02 — The IR Skeleton: Ops, Regions, Blocks, Values
MLIR's core insight is a uniform IR shape. Every operation — whether it represents a constant, a loop, a function, or a module — has the same structure:
operation:
name : string ("dialect.opname")
operands : list of Values used as inputs
results : list of Values produced as outputs
attributes : list of (name, constant) — compile-time metadata
regions : list of Regions — nested IR
parent block : back-pointer
A Region is a list of Blocks. A Block is a list of Operations plus a list of block arguments (SSA values that flow in at the head of the block).

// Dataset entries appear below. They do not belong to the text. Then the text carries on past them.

Simulation summary

We ran r2SCAN+D4 on SBrF₈As in P1, No. 1 and found that its ΔHf is -1.88 eV per atom.
We ran r2SCAN+rVV10 on HgAgSCl in P2/m, No. 10 and found that its magnetic moment is 0.00 μB per atom.
We ran r²SCAN on OsErSi in Cmcm, No. 63 and found that its ΔHf is -0.70 eV per atom.
When Mn₇O₆F₂ in P2/m, No. 10 is calculated with r2SCAN+U, the cell volume per atom is 13.5 Å3/atom.
We ran r²SCAN on RuOF3 in Immm and found that its maximum atomic magnetic moment μ_max is 1.19 μ_B, its magnetization is 0.00 T and its min(E_non-FM) − EFM is -235 meV per magnetic atom.
When Sr₂NaIO₆ in P2₁/c, No. 14 is calculated with r²SCAN, the ρ_calc is 5.17 g/cm3, the formation energy ΔEcp relative to the most competing phases is -57 meV atom⁻¹ and the cohesive energy per atom is 4.30 eV per atom.
We ran r²SCAN on Au₂SrO₄ in I4₁/a, No. 88 and found that its bulk modulus B0 is 109 GPa.
When Pa₂MgBa₃O₉ in Cm, No. 8 is calculated with r²SCAN, the cell volume per atom is 16.0 Å3/atom.
We ran r²SCAN on NaB₂AsO₆ in R-3, No. 148 and found that its ΔHf is -2.08 eV per atom.
We ran diffusion Monte Carlo on cohesion (with LDA's fixed nodes, against r2SCAN) on Be₅MgP₄ in P2₁/c, No. 14 and found that its DMC correction to the cohesive energy is -0.28 eV per atom.
We ran r2SCAN+rVV10 on elpasolite LaLiCs₂Cl₆ in Fm-3m, No. 225 and found that its bulk modulus B0 is 25 GPa.
When InBi₂Se₄Cl in C2/m, No. 12 is calculated with HSE06, the computed direct band gap is 1.96 eV.
When TaFr₂OF₅ in Cm, No. 8 is calculated with r2SCAN+rVV10, the magnetic moment is 0.00 μB per atom.
Experiment gives CdYCsSe3 (Cmcm) a volume of 30.91 Å³/atom (153 K, diffraction). When CdYCsSe₃ in Cmcm, No. 63 is calculated with r2SCAN+rVV10, the cell volume per atom is 31.1 Å3/atom.
We ran PBE on CsGeF₅ in P-62c, No. 190 and found that its computed direct band gap is 5.66 eV.
When CuLi₅S₃ in Imm2, No. 44 is calculated with r²SCAN, the ΔHf is -1.28 eV per atom.
When AgRbS in Cmcm, No. 63 is calculated with PBE, the magnetic moment is 0.00 μB per atom.
We ran HSE06 on LuOF in R-3m, No. 166 and found that its computed band gap is 7.01 eV.
When Sr2ScOsO6 in Cmc21 is calculated with r²SCAN, the cell volume per atom is 12.8 Å3/atom.
When Fe₂MnLiO₄ in P1, No. 1 (element: Fe) is calculated with PBEsol+U+V, the mean Hubbard parameter U from linear-response calculations is 6.20 eV, the metal–ligand Hubbard ⟨V⟩ (LR) is 0.80 eV and the fraction of d character at the top of the valence band in PBEsol+U+V is 35 %.
When BaSi₂S₅ in Fd-3m, No. 227 is calculated with r²SCAN, the ρ_calc is 2.89 g/cm3, the formation energy ΔEcp relative to the most competing phases is -25 meV atom⁻¹ and the cohesive energy per atom is 4.55 eV per atom.
When GaLiRb₂F₆ in Fm-3m, No. 225 is calculated with PBE, the ρ_calc is 4.15 g/cm3, the formation energy ΔEcp relative to the most competing phases is 15 meV atom⁻¹ and the cohesive energy per atom is 4.08 eV per atom.
When FeCuRb₂Cl₆ in I4/mmm, No. 139 is calculated with r2SCANh, the cell volume per atom is 24.0 Å3/atom.
Experiment gives Sb4O6 (senarmontite, cubic, Fd-3m) a formation enthalpy of -336.8 kcal/mol. We ran r2SCAN+rVV10 on Sb₂O₃ in I4₁cd, No. 110 and found that its ΔHf is -1.33 eV per atom.
We ran r2SCAN+rVV10 on CaCsCl₃ in R-3c, No. 167 and found that its cell volume per atom is 30.9 Å3/atom.
When SnCuLu in P6₃mc, No. 186 is calculated with PBE, the ρ_calc is 9.48 g/cm3, the formation energy ΔEcp relative to the most competing phases is -88 meV atom⁻¹, the cohesive energy per atom is 4.16 eV per atom and the density of states at the Fermi level is 0.15 per eV per atom.
We ran r²SCAN on Co₄FeMnTi₂ in P4/mmm, No. 123 and found that its maximum atomic magnetic moment μ_max is 3.43 μ_B, its magnetization is 1.24 T, its unsigned degree of spin polarisation at EF is 53 % and its min(E_non-FM) − EFM is 118 meV per magnetic atom.
When MgGeO2(OH)2 in P21/c is calculated with r2SCAN+rVV10, the modulus of elasticity in shear is 116 GPa and the E is 285 GPa.
When Sc₄S₇O₂₃ in P1, No. 1 is calculated with G0W0 from r2SCAN, the computed minimum direct gap minus fundamental gap from G0W0, excluding exciton binding is 0.01 eV.
We ran PBEsol on Ga₂Rh₃Sr in P6/mmm, No. 191 and found that its cell volume per atom is 17.3 Å3/atom.
When PdCu₂F₆ in P2₁/c, No. 14 is calculated with r²SCAN, the max. AM spin splitting is 0.21 eV, the average altermagnetic (AM) splitting of opposite-spin bands is 0.045 eV and the stabilization energy of the best altermagnetic state over the best non-altermagnetic state is 0.0 meV per magnetic atom.
We ran r²SCAN on WVNaO₆ in P-3, No. 147 and found that its computed band gap is 3.31 eV.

The graph is recursive: regions contain blocks, blocks contain ops, ops contain regions, ad infinitum.
cp-18 implements this directly:
struct Op {
std::string name;
std::vector<Value*> operands;
std::vector<std::unique_ptr<Value>> results;
std::vector<std::unique_ptr<Region>> regions;
std::vector<NamedAttr> attrs;
Block* parent = nullptr;
Op* prev = nullptr;
Op* next = nullptr;
};
struct Block {
std::vector<std::unique_ptr<Value>> args;
Op* first = nullptr;
Op* last = nullptr;
Region* parent = nullptr;
};
struct Region {
std::vector<std::unique_ptr<Block>> blocks;
std::vector<std::unique_ptr<Op>> opStore; // ownership
Op* parentOp = nullptr;
};
Why a single shape for everything?
Because every algorithm that walks IR can use the same traversal. The constant folder, the DCE pass, the printer, the verifier — none of them need special cases for "is this a function or a basic op". A function is just an op with one region. A loop is an op with one region. A module is an op with one region. Same data structure, same walks.
Compare with LLVM IR, where Module, Function, BasicBlock,
Instruction are four distinct classes with four distinct traversal
APIs. Every pass that operates above the instruction level has to
hand-roll its own walk over the right level of the hierarchy.

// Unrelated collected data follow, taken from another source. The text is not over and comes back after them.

TaGe (space group Fdd2, orthorhombic) was studied in DFT-HSE06, where its calculated band gap equals 0.00 eV.

RbAu₂AsSe₄ (space group I222, orthorhombic) (at 1.5 GPa) was studied in TASK, where its calculated band gap equals 1.25 eV.

Within RS-DDH+SOC, Mg3HgTe4 (space group P-43m) is found to have a calculated band gap of 1.88 eV.

zinc-blende BeSe (space group F-43m) was studied in MVS, where its calculated band gap equals 3.47 eV. In the lab, it shows a band gap of 4.3 eV (adamantine, 300 K).

GeZr₂S₃Se₃ (space group P3m1, trigonal) (-1.5% isotropic strain within the (10-10) plane) was studied in r2SCAN+rVV10 (remark: doubtful: the gap is so narrow that the bands may be crossed or inverted), where its calculated band gap equals 0.06 eV.

Within DFT (LDA), Li4MgN2 (space group R-3m) is found to have a calculated band gap of 0.32 eV.

Within DFT (LDA), Hf₃RuN₄ (space group Cmmm, orthorhombic) (remark: doubtful: it relaxed to a cell whose proportions differ from the given one's by over 8%) is found to have a calculated band gap of 0.00 eV.

Within mBEEF, Hf₃TaN₄ (space group P4/mmm, tetragonal) (using the Hf₃ZrN₄ cell parameters) is found to have a calculated band gap of 0.00 eV.

MgZn2O3 (space group I4/mmm) was studied in DD-RSH-CAM, where its calculated band gap equals 4.75 eV. When MgZn2O3 (alloy, P63mc) is measured, the band gap is 3.99 eV (film, optical transmission).

Within DFT-HSE06, Hf3SeS2 (space group Cmcm) is found to have a calculated band gap of 0.00 eV.

Sn₃S₄Se₂ (space group C2/m, monoclinic) (uniaxially strained by -4.5% along [010], zero transverse strain) was studied in HSE06+D3(BJ), where its calculated band gap equals 1.10 eV.

Sr₄SbCl₅ (space group Immm, orthorhombic) (using the Ba₄SbCl₅ cell parameters) was studied in BLYP, where its calculated band gap equals 1.76 eV.

Sr₂RuCuSi₂ (space group P-4m2, tetragonal) was studied in DFT-PBEsol, where its calculated band gap equals 0.00 eV.

Within DFT-PBEsol, CdPb₄S₂Se₃ (space group Imm2, orthorhombic) (using the CdHg₄S₂Se₃ cell parameters) is found to have a calculated band gap of 0.00 eV.

Within DFT-HSE06, SrMgO₂ (space group I4₁/amd, tetragonal) is found to have a calculated band gap of 4.91 eV.

Within DFT-HSE06, SrSe₃ (space group P-42₁m, tetragonal) (using the SrS₃ cell parameters) is found to have a calculated band gap of 1.77 eV.

Within DFT-HSE06, AuCuF6 (space group R-3) (+4.5% shear strain between [0001] and [11-20]) (remark: doubtful) is found to have a calculated band gap of 0.49 eV.

BaHfAs₂ (space group P6₃/mmc, hexagonal) was studied in DFT-HSE06, where its calculated band gap equals 0.00 eV.

AuIn3As2Te2 (space group P-4m2) was studied in HSE12, where its calculated band gap equals 0.19 eV.

Within DFT-HSE06, MgZnSe2 (space group Pmn21) (on the lattice of MgCdSe2) is found to have a calculated band gap of 1.98 eV.

Within GW (G0W0 from HSE06), spinel CdAl₂O₄ ([110], [001] shear strain component = +1.5%) is found to have a calculated band gap of 5.28 eV.

Hf₂CS (space group R-3m, rhombohedral) (using the Hf₂CSe cell parameters) was studied in DFT-HSE06, where its calculated band gap equals 0.00 eV.

Ga4P3N (space group R3m) was studied in DFT-PBEsol, where its calculated band gap equals 0.00 eV.

Within DFT-PBEsol, HfNiCuAl (space group Imm2, orthorhombic) is found to have a calculated band gap of 0.00 eV.

Within HSE12, Hf2Ti2In (space group Immm) is found to have a calculated band gap of 0.00 eV.

Within B3LYP, BaSr2CaO4 (space group Cmmm) (-1.6% biaxial strain in the (001) plane) is found to have a calculated band gap of 4.61 eV.

ScAl₃N₄ (space group R3m, rhombohedral) was studied in DFT-HSE06, where its calculated band gap equals 4.19 eV.

Within DFT-HSE06, CaPbGa₂O₅ (space group Cm, monoclinic) is found to have a calculated band gap of 2.57 eV.

Lu₂HfN₃ (space group P-3m1, trigonal) was studied in SOGGA11, where its calculated band gap equals 0.00 eV.

Within B1WC, SrY2Se4 (space group Fd-3m) is found to have a calculated band gap of 3.17 eV.

Within GW (G0W0 from HSE06), AuAlS2 (space group Pccm) is found to have a calculated band gap of 2.33 eV.

PdSiS₃ (space group C2/m, monoclinic) (-1.5% [010] uniaxial strain) was studied in DFT-HSE06, where its calculated band gap equals 2.29 eV.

MLIR's nested-op design is a strict generalisation: anything LLVM can
express, MLIR can express with llvm.func and llvm.* op-per-instruction.
But the reverse isn't true.
Linked-list blocks
cp-18 uses an intrusive linked list of ops inside each block (Op::prev,
Op::next). This matters because passes constantly insert and delete
ops in the middle of blocks. A vector<unique_ptr<Op>> would invalidate
iterators on every mutation and require O(n) shifts.

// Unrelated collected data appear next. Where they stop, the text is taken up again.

Calculated properties

Zr$_3$N$_2$ in Immm / TM (remark: doubtful: it includes the strain energy of another functional's geometry) / formation energy: -1.57 eV per atom
V$_3$P in Pm$\bar{3}$n, neutral O interstitial ($\mathrm{O_{i}}$), cell size N$_{atoms}$ = 32 / PBEsol (remark: doubtful: the average over energy may be far from the value at the Fermi level itself, and can even change the other way) / DOS within ~0.4 eV of E$_F$: 0.621 states/eV per atom
TiVO$_4$ in Pmma, (100) surface plane, 7.6-Å-thick slab / HSE06 (remark: doubtful: it includes the strain energy of another functional's geometry) / surface energy per unit area: 0.70 J/m²
ZrNi$_5$Al$_4$ in P4/mmm, neutral Ni vacancy defect ($\mathrm{Vac_{Ni}}$) (site 3 of 3), relative to the pure elements, supercell of 40 atoms / r2SCAN / E$_{form}$: 1.31 eV
Sn$_3$Si$_2$ in Imm2 / GFN1-xTB (tight binding) / cell volume per atom: 28.5 Å^3/atom
Hf$_2$Ti$_2$SSe$_7$ in P3m1, substitutional Sc impurity at the Ti site ($\mathrm{Sc_{Ti}}$) (site 2 of 2), x_Sc = 12.5% / LDA (remark: doubtful: the average over energy may be far from the value at the Fermi level itself, and can even change the other way) / DOS within ~0.4 eV of E$_F$: 0.231 states/eV per atom
brannerite (UTi$_2$O$_6$) / r2SCAN / cell volume per atom: 12.5 Å^3/atom; vs measured: volume 12.45 Å³/atom (diffraction)
Zn$_2$SiO$_4$-V in Imma, substitutional Mn impurity at the Si site ($\mathrm{Mn_{Si}}$), site fraction 1/4 / GW (G₀W₀@r2SCAN) / calculated E$_{LUMO}$ − E$_{HOMO}$: 2.059 eV
HfNiGe in P6$_3$mc, (10$\bar{1}$0) surface plane, 14.0-Å-thick slab / PBEsol / WF: 4.93 eV
Ba4CaZn in P4/mmm, (110) surface, 8.7 Å film / vdW-DF2 / DOS within ~0.2 eV of E$_F$: 1.596 states/eV per atom
SnSi$_7$ in P2/m, substitutional As impurity at the Si site ($\mathrm{As_{Si}}$) (site 5 of 7), site fraction 1/28 / HSE06 / calculated E$_{LUMO}$ − E$_{HOMO}$: 0.000 eV
SrAgCu$_2$ in R3m / r2SCAN / cell volume per atom: 21.6 Å^3/atom
BaMoO$_3$ in R$\bar{3}$m, neutral Mo vacancy defect ($\mathrm{Vac_{Mo}}$) (site 1 of 2), cell size N$_{atoms}$ = 30 / PBEsol / DOS within ~0.4 eV of E$_F$: 0.371 states/eV per atom / spin polarization ratio near the Fermi energy: 24.15 % / maximum atom-resolved spin moment: 0.529 μB
Y3RuO7 in C2221, Ir substituting for Ru, 1 in 4 / PBEsol (remark: not the ground state; doubtful: the cells may be in different spin or electronic states, so their differences needn't come from the stated change) / ΔE$_{sub}$: 0.73 eV
Ti$_4$Cr$_2$C$_3$N$_3$ in P3m1, neutral Ti-on-Cr antisite ($\mathrm{Ti_{Cr}}$) (next to 3 C and 3 N), cell size N$_{atoms}$ = 48 / HSE06 / DOS within ~0.4 eV of E$_F$: 0.140 states/eV per atom / spin polarization ratio near the Fermi energy: -43.29 % / net μ$_{spin}$ per cell: 16.72 μB / maximum atom-resolved spin moment: 2.532 μB
Cd$_2$Zn$_4$S$_2$TeSe$_3$ in C2 / Stillinger-Weber (force field) / cell volume per atom: 23.0 Å^3/atom
Ti$_4$Fe in I4/m, (110) surface plane, 15.0-Å-thick slab / HSE06 / DOS within ~0.2 eV of E$_F$: 0.685 states/eV per atom
CuMoO4-III in P-1, H substituting for O (next to 1 Mo), 1 in 16 / r2SCAN (remark: not the ground state; doubtful: two programs disagree under PBEsol) / net μ$_{spin}$ per cell: 3 μB / maximum atom-resolved spin moment: 0.612 μB
SrLa2InN in P4/mmm, neutral N vacancy, 30-atom cell, from the pure elements / optB88-vdW (remark: doubtful: it includes the strain energy of another functional's geometry) / E$_{form}$: 4.08 eV
Zr$_2$TaS$_6$, neutral S vacancy defect ($\mathrm{Vac_{S}}$) (next to 2 Ta and 1 Zr) in a sheet, relative to the pure elements, supercell of 27 atoms / HSE06 (remark: doubtful: it includes the strain energy of another functional's geometry) / E$_{form}$: 2.36 eV
Nb$_2$CrMn in P4/mmm, neutral Mn vacancy defect ($\mathrm{Vac_{Mn}}$), relative to the pure elements, supercell of 32 atoms / vdW-DF-cx (remark: doubtful: it includes the strain energy of another functional's geometry) / E$_{form}$: 2.45 eV
InP in P4$_2$/mnm, (001) surface plane, 14.6-Å-thick slab / PBEsol / surface energy per unit area: 0.66 J/m²; vs measured: InP (F-43m): surface energy 0.86 J/m² (single crystal, (110) face, indentation bend fracture)
ZrRhAg2 in I4/mmm, (100) surface, 7.6 Å film / PBEsol / surface energy per unit area: 1.89 J/m²
A15 Nb$_3$Pt, substitutional Si impurity at the Pt site ($\mathrm{Si_{Pt}}$), site fraction 1/8 / PBEsol / ΔE$_{sub}$: -0.42 eV
Na$_2$AgCl$_3$ in Immm, (010) surface plane, 11.1-Å-thick slab / HSEsol / calculated bandgap energy: 4.19 eV
211 MAX phase Ta$_2$AlC, substitutional Hg impurity at the Al site ($\mathrm{Hg_{Al}}$), site fraction 1/8 / optPBE-vdW / DOS within ~0.4 eV of E$_F$: 0.339 states/eV per atom
LaGaOSe$_2$ in Pca2$_1$, neutral O vacancy defect ($\mathrm{Vac_{O}}$), cell size N$_{atoms}$ = 40 / GW (G₀W₀@r2SCAN) (remark: doubtful) / calculated maximum gap around the Fermi energy: 1.048 eV
MgLa$_2$ZrO$_6$ in P2$_1$/c / WC (remark: doubtful: it includes the strain energy of another functional's geometry) / formation energy: -3.49 eV per atom
IrAl$_6$Si$_2$ in P31m, substitutional Ag impurity at the Ir site ($\mathrm{Ag_{Ir}}$), site fraction 1/6 / WC (remark: doubtful) / DOS within ~0.4 eV of E$_F$: 0.280 states/eV per atom
Co$_2$Al$_3$ in I4/mmm / PBEsol+DMFT / largest persistent d-electron local moment in the paramagnet: 0.310 μB / highest instantaneous on-site magnetic moment of the d electrons: 1.337 μB
YCu$_4$Zn$_2$ in I4/mmm, neutral Cu vacancy defect ($\mathrm{Vac_{Cu}}$), cell size N$_{atoms}$ = 28 / r2SCAN+rVV10 / DOS within ~0.4 eV of E$_F$: 0.410 states/eV per atom
ZrO$_2$ in C2/m, (110) surface plane, 9.0-Å-thick slab / PBEsol / E$_{vac}$ − E$_{VBM}$: 7.09 eV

The trick from real MLIR: ownership lives in a separate opStore on the
parent region (a vector of unique_ptr<Op>). The list pointers in Op
form the logical sequence. Erasing an op detaches it from the list
but leaves the storage alive until the region dies. That's why
Block::eraseOp doesn't actually delete.
Block arguments instead of phi nodes
LLVM IR uses phi instructions at the start of merge blocks:
%x = phi i64 [%a, %B1], [%b, %B2]
MLIR (and cp-18) uses block arguments:
^bb3(%x: i64):
...
with predecessors supplying values when they branch in. Functionally equivalent; structurally cleaner. Block-argument indexing matches operand indexing of the branch op, so you never have to scan the block header to match incoming values to predecessors.
cp-18 doesn't yet emit block arguments (the tiny.* dialect has no
control flow), but Block::addArg is there for when you extend it.